So often people decide they want to write a book because what they actually want to do is make a film. Who wouldn’t prefer to have their story up in lights over Leicester Square rather than sitting on a table in Waterstones with a hundred other stories? Think of the premieres, the hanging out with film stars and the courting by the Hollywood executives.
It is a wonderful dream and anyone who investigates it will soon be told that it would be better to start with a book and then sell the rights, since every man, woman and both their dogs is trying to flog scripts to Hollywood, Bollywood and the BBC, and other outlets far too numerous to mention. That is when they start looking around for a ghostwriter to get them started.
‘Someone in Hollywood wants to buy an option,’ is indeed a heart-warming message to get from an agent or publisher. It leads to a heady rush of euphoria, and sometimes a reasonable, but never life-changing, payment.

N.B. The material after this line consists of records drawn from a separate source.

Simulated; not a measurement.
{"formula": "Sc2V3O8", "space_group": "P-1", "property": "band gap", "method": {"name": "HSE06, without phonons or spin–orbit coupling", "program": "dft", "known_error": "In our tests on seven magnetic oxides of Ti or V, HSE06's gap was 0.9 to 2.2 eV wider than the measured one."}, "notes": ["Whether the gap is direct is judged in the zone of the magnetic cell, which is twice as large as the crystal's primitive cell and folds its bands.", "HSE06 can hold up moments and open a false gap in a compound that is really a metal, as many with one d electron or a mixed valence are.", "The remaining notes are on the crystal's structure and ground state.", "r²SCAN+U can choose the wrong magnetic order, or give one to a crystal that really has none.", "With a U, an order of the d orbitals can distort a crystal far more than it really does."], "caution": "The crystal's structure or ground state is in some doubt; see the notes after the results.", "values": {"band_gap_eV": 1.98, "gap_type": "indirect", "least_direct_gap_eV": 2.02, "sizes_of_the_largest_moments_within_atomic_spheres_μB": {"V": 1.5}}, "structure": {"cell": {"a": 4.981, "b": 5.753, "c": 6.01, "alpha": 118.35, "beta": 107.87, "gamma": 90.23}, "sites": [["Sc", "2i", 0.1648, 0.7305, 0.4632], ["V", "1a", 0, 0, 0], ["V", "2i", 0.4979, 0.7361, 0.0088], ["O", "2i", 0.0917, 0.1135, 0.7626], ["O", "2i", 0.0919, 0.6477, 0.7621], ["O", "2i", 0.4139, 0.6191, 0.2195], ["O", "2i", 0.4313, 0.1157, 0.2154]], "relaxed_in": "r²SCAN+U (U = 1 eV on V)", "starting_structure": "a calculated one from the Alexandria database"}, "ground_state": {"method": "r²SCAN+U", "program": "dft", "energy_above_hull_meV_per_atom": 9, "band_gap_eV": 1.06, "magnetic_order": "antiferromagnetic", "kind_of_order_is_decided_in_this_method": false}, "notes_on_the_results": {"notes": ["The remaining notes are on the crystal's structure and ground state.", "The crystal's relaxation began in space group C2/m with 13 atoms in the primitive cell, and didn't keep that symmetry.", "The magnetic order is undecided, since an order in a larger cell might lie lower by a rougher run, and the search that included it couldn't be completed.", "Against the structure on which the magnetic orders were first compared, the lowest one's relaxation shifts atoms by up to 0.06 Å."]}, "run_times": {"this_property": ["HSE06 single point with band energies (26 atoms, 30 k-points, bands at 2 k-points, spin-polarised): 5.5 min on 16 vCPUs (AMD EPYC)."]}}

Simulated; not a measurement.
{"formula": "Mg2[B2O4(OH)](OH)", "space_group": "P2_1/c", "property": "spin–orbit splittings at the band edges", "method": {"name": "r²SCAN with spin–orbit coupling", "program": "dft", "known_error": "In our tests on 11 semiconductors with no atom heavier than tellurium, r²SCAN's split-off energies were typically 5% under the measured ones (in Carrier and Wei, arXiv:cond-mat/0403409), while its gaps are usually too narrow, and its spin splittings have had only one test against measurement (Sakano et al., arXiv:1205.3005)."}, "notes": ["The bands, and so the gap, were made self-consistent with spin–orbit coupling, with no atom moved.", "The crystal has an inversion, which with time reversal keeps every level twofold, so no band's spins are split.", "Coordinates of k are in the reciprocal axes of the conventional cell.", "The remaining notes are on the crystal's structure and ground state.", "The gap in r²SCAN is typically 20 to 30% too narrow, by our tests."], "values": {"r²SCAN_gap_without_the_coupling_eV": 6.34, "r²SCAN_gap_with_the_coupling_eV": 6.34, "valence_top_at": "near k = (0.06, 0, −0.5)", "conduction_bottom_at": "Γ", "valence_spin_splitting_meV": 0, "valence_spin_splitting_coefficient_α_eV_Å": 0, "conduction_spin_splitting_meV": 0, "conduction_spin_splitting_coefficient_α_eV_Å": 0}, "structure": {"cell": {"a": 3.12, "b": 10.386, "c": 12.582, "beta": 95.99}, "sites": [["Mg", "4e", 0.2089, 0.0788, 0.4125], ["Mg", "4e", 0.2632, 0.6371, 0.4953], ["H", "4e", 0.186, 0.118, 0.1951], ["H", "4e", 0.358, 0.7421, 0.1616], ["B", "4e", 0.1241, 0.0485, 0.8066], ["B", "4e", 0.2613, 0.1685, 0.6379], ["O", "4e", 0.1044, 0.0502, 0.2475], ["O", "4e", 0.218, 0.0439, 0.9142], ["O", "4e", 0.2247, 0.1551, 0.748], ["O", "4e", 0.2761, 0.2082, 0.1007], ["O", "4e", 0.2804, 0.0621, 0.5763], ["O", "4e", 0.2936, 0.7054, 0.0912]], "relaxed_in": "r²SCAN", "starting_structure": "a measured one from the Crystallography Open Database"}, "ground_state": {"method": "r²SCAN", "program": "dft", "energy_above_hull_meV_per_atom": 0, "magnetic_order": "none"}, "notes_on_the_results": {"notes": ["Without the coupling, neither edge is a threefold level that lies clear of the other bands, so no split-off energy is given."]}, "run_times": {"this_property": ["r²SCAN+SOC single point with band energies (48 atoms, 28 k-points, with a search for the band edges over many further k-points): 28 s on 16 vCPUs (AMD EPYC)."]}}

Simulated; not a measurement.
{"formula": "ZrGeTe3Se", "space_group": "Cmc2_1", "property": "effective masses", "method": {"name": "r²SCAN+rVV10 without spin–orbit coupling or phonons, as the bare bands' conductivity masses, averaged over each edge's carriers at 300 K", "program": "The DFT code and BoltzTraP2 26.3.1", "known_error": "In our tests against HSE06 with spin–orbit coupling, r²SCAN's mean masses were 8% off for the electrons of 12 semiconductors and 13% off for the holes of nine, which were mostly too light."}, "notes": ["The layers lie in the ac plane.", "A carrier's mass is the harmonic mean over directions.", "The distance to the next band is the least at one k-point, among the states within 0.1 eV of the edge.", "Spin–orbit coupling on its heavy atoms can change the masses markedly.", "Coordinates of k are in the reciprocal axes of the conventional cell.", "The remaining notes are on the crystal's structure and ground state.", "Without spin–orbit coupling, a narrow gap in r²SCAN+rVV10 of a compound of Sb, Te, Hg or Tl can be too wide as well as too narrow."], "values": {"electron_mass_mₑ": 0.54, "electron_masses_by_direction_mₑ": {"along a": 0.33, "along c": 0.48, "along b": 2.7}, "electron_mass_within_layers_mₑ": 0.39, "electron_density_of_states_mass_mₑ": 0.89, "effective_density_of_conduction_states_at_300_K_per_cm3": 2.1e+19, "conduction_bottom_at": "Γ", "distance_to_the_next_conduction_band_eV": 0.0, "hole_mass_mₑ": 0.51, "hole_masses_by_direction_mₑ": {"along c": 0.33, "along b": 0.56, "along a": 0.93}, "hole_mass_within_layers_mₑ": 0.48, "hole_density_of_states_mass_mₑ": 0.58, "effective_density_of_valence_states_at_300_K_per_cm3": 1.1e+19, "valence_top_at": "zone-boundary point k = (0, 1, 0)", "distance_to_the_next_valence_band_eV": 0.19}, "structure": {"cell": {"a": 3.947, "b": 16.001, "c": 11.022}, "sites": [["Zr", "4a", 0, 0.1534, 0], ["Ge", "4a", 0, 0.2734, 0.1912], ["Te", "4a", 0, 0.1165, 0.7265], ["Te", "4a", 0, 0.2179, 0.4217], ["Te", "4a", 0, 0.4021, 0.6856], ["Se", "4a", 0, 0.4663, 0.4735]], "relaxed_in": "r²SCAN+rVV10", "starting_structure": "a calculated one from the Open Quantum Materials Database"}, "ground_state": {"method": "r²SCAN+rVV10", "program": "dft", "energy_above_hull_meV_per_atom": 37, "magnetic_order": "none"}, "run_times": {"this_property": ["r²SCAN+rVV10 single point with band energies, 6 runs (12 atoms, 80 k-points): from 17 s (bands at 48 k-points) to 46 s (bands at 228 k-points) on 16 vCPUs (AMD EPYC), summing to 3.2 min.", "BoltzTraP2, band interpolation and Boltzmann transport (12 atoms, 7 bands, 685 irreducible k-points): 20 s on 4 vCPUs (AMD EPYC).", "Together these used 53 vCPU-minutes."]}}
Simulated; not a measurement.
{"formula": "MnPt6Ag", "space_group": "P4/mmm", "property": "plasma frequency and Fermi velocity", "method": {"name": "r²SCAN", "program": "The DFT code and BoltzTraP2 26.3.1", "known_error": "In our tests on 28 metals, its plasma frequencies missed the measured ones by 13% in the median and were mostly too high, most of all in the magnets Fe and FeSn, at 1.7 and 2.6 times the measured."}, "notes": ["BoltzTraP2 interpolated the bands from 1377 irreducible k-points. The sums over the Fermi surface are at 300 K, without spin–orbit coupling. The plasma frequency is Drude's, unscreened. All electrons are taken to have one mean free path λ, which isn't calculated. Correlations that make electrons heavier are left out.", "These are the figures of the magnetic order that is given, and can change much with that order.", "The remaining notes are on the crystal's structure and ground state.", "r²SCAN can give a metal moments that are too large, or that the real one lacks, and can choose the wrong order."], "values": {"plasma_frequency_eV": 4.59, "rms_fermi_velocity_1e5_m_per_s": 3.84, "resistivity_times_mean_free_path_1e-16_ohm_m2": 10.0, "lowest_plasma_frequency_eV": 4.24, "highest_plasma_frequency_eV": 4.75, "resistivity_times_mean_free_path_along_best_axis_1e-16_ohm_m2": 9.39, "resistivity_times_mean_free_path_along_worst_axis_1e-16_ohm_m2": 11.6}, "structure": {"cell": {"a": 3.937, "c": 7.891}, "sites": [["Mn", "1a", 0, 0, 0], ["Pt", "1c", 0.5, 0.5, 0], ["Pt", "1d", 0.5, 0.5, 0.5], ["Pt", "4i", 0, 0.5, 0.2431], ["Ag", "1b", 0, 0, 0.5]], "relaxed_in": "r²SCAN", "starting_structure": "a calculated one from the Alexandria database"}, "ground_state": {"method": "r²SCAN", "program": "dft", "energy_above_hull_meV_per_atom": 27, "magnetic_order": "antiferromagnetic"}, "notes_on_the_results": {"notes": ["The plasma frequency is 4.75 eV in the ab plane and 4.24 along c, with a root mean square of 4.59. On their own k-mesh, these sums have 0.84 states per eV and atom at the Fermi level.", "The resistivity times λ is 9.39 × 10⁻¹⁶ Ω m² in the ab plane and 11.6 along c, with a harmonic mean of 10.0."]}, "run_times": {"this_property": ["r²SCAN single point with band energies, 14 runs (16 atoms, 392 k-points, spin-polarised): from 29 s (bands at 44 k-points) to 90 s (bands at 320 k-points) on 16 vCPUs (AMD EPYC), summing to 15 min.", "BoltzTraP2, band interpolation and Boltzmann transport, 5 runs (16 atoms, 24 bands): from 4 s (44 irreducible k-points) to 20 s (1,377 irreducible k-points) on 4 vCPUs (AMD EPYC), summing to 44 s.", "Together these used 4.0 vCPU-hours."]}}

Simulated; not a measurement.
{"formula": "CsPaIrO6", "space_group": "Imma", "property": "Bader charges", "method": {"name": "r²SCAN, with Bader's analysis of the density", "program": "our DFT code", "known_error": "In our tests on over 100 crystals, our DFT code's and VASP's mean charges of an element differed by 0.01 e in the median, and by about 0.3 e at most, in perchlorates, where our DFT code's match a calculation with all the electrons."}, "notes": ["Sites are numbered by element in the order of the structure's list, and are given only where an element's atoms differ by 0.05 e or more.", "A Bader charge is not an oxidation state: in a salt it's usually smaller, and in an alloy it also counts how the atoms share the space.", "Our own script averages the atoms' charges, and gives any maximum of the density on a bond between two like atoms of a non-metal or metalloid to those atoms.", "The values leave out spin–orbit coupling.", "The remaining notes are on the crystal's structure and ground state.", "Few compounds of Pa have been made, so a missing competing phase is likelier than usual.", "The ground state's two gaps alone don't show whether spin–orbit coupling has inverted the bands.", "With spin–orbit coupling a gap in r²SCAN is usually too narrow, unless the bands are inverted, so it needn't be nearer the real one than the gap without.", "The magnetic orders were compared without spin–orbit coupling, which is strong on Ir, and can change which is lowest.", "r²SCAN can choose the wrong magnetic order, or give one to a crystal that really has none."], "caution": "The crystal's structure or ground state is in some doubt; see the notes after the results.", "values": {"mean_charges_e": {"Cs": 0.91, "Pa": 2.99, "Ir": 2.39, "O": -1.05}, "charges_of_unlike_sites_e": {"O1": -0.89, "O2": -1.22, "O3": -1.05}, "mean_basin_volumes_Å3": {"Cs": 39.2, "Pa": 15.8, "Ir": 10.5, "O": 15.3}}, "structure": {"cell": {"a": 7.328, "b": 7.936, "c": 10.821}, "sites": [["Cs", "4e", 0, 0.25, 0.6111], ["Pa", "4a", 0, 0, 0], ["Ir", "4c", 0.25, 0.25, 0.25], ["O", "4e", 0, 0.25, 0.2947], ["O", "4e", 0, 0.25, 0.9227], ["O", "16j", 0.2108, 0.0792, 0.1281]], "relaxed_in": "r²SCAN", "starting_structure": "a calculated one from the Alexandria database"}, "ground_state": {"method": "r²SCAN", "program": "our DFT code", "energy_above_hull_meV_per_atom": 29, "magnetic_order": "antiferromagnetic"}, "notes_on_the_results": {"notes": ["The remaining notes are on the crystal's structure and ground state.", "Without a U, the gap in r²SCAN of a compound with moments on an open d shell can be several times too narrow."]}, "run_times": {"this_property": ["Our DFT code, r²SCAN single point with Bader charges (18 atoms, 5×5×5 k-mesh, spin-polarised): 46 s on 16 vCPUs (Intel Xeon)."]}}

The option is usually for six months or a year and is merely an agreement that you will not allow any other film or television company to buy the rights during that period. The producer then does their best to raise the money to make the film. One year is almost never long enough and they then have to decide if they want to renew the option.
Raising the money to make a film is a lot harder than raising the money to publish a book (which is now even cheaper thanks to digital publishing). A film crew and cast always cost hundreds of thousands of pounds, often millions, so the chances of any producer pulling it off in a year are always gossamer thin.
Despite the odds stacked against them, however, people continue to dream of becoming film producers, just as they dream of becoming authors. We all continue to hope that our latest project will be the one that will take off and become the next James Bond or Harry Potter, and in the meantime we keep on selling the film options year after year and enjoying ludicrously optimistic meetings in the sunshine of Los Angeles or the buzzing back streets of Soho, where famous names are bandied about as potential directors and stars before the money has even been raised or the script written.
I have literally lost count of the number of different producers and film companies who have bought options for Sold over the last 20 years. They have been based in London, Tel Aviv, Los Angeles and virtually every city in between and all of them share the same glowing optimism when they first take up the option, certain that they will be the ones who manage to bring it to fruition. Sometimes they give up after six months, sometimes they hang on in for a few years, renewing every few months, always certain that they are just about to pull the whole deal together and start shooting if they could just be given a little more time. Everything from getting a book published to getting a movie made always takes longer than anyone ever expects. We all need to be given a little more time.
Having said that, of course, all the world’s most successful projects also started with the same mixture of hope and delusion. No one is ever going to win the lottery if they don’t buy a ticket.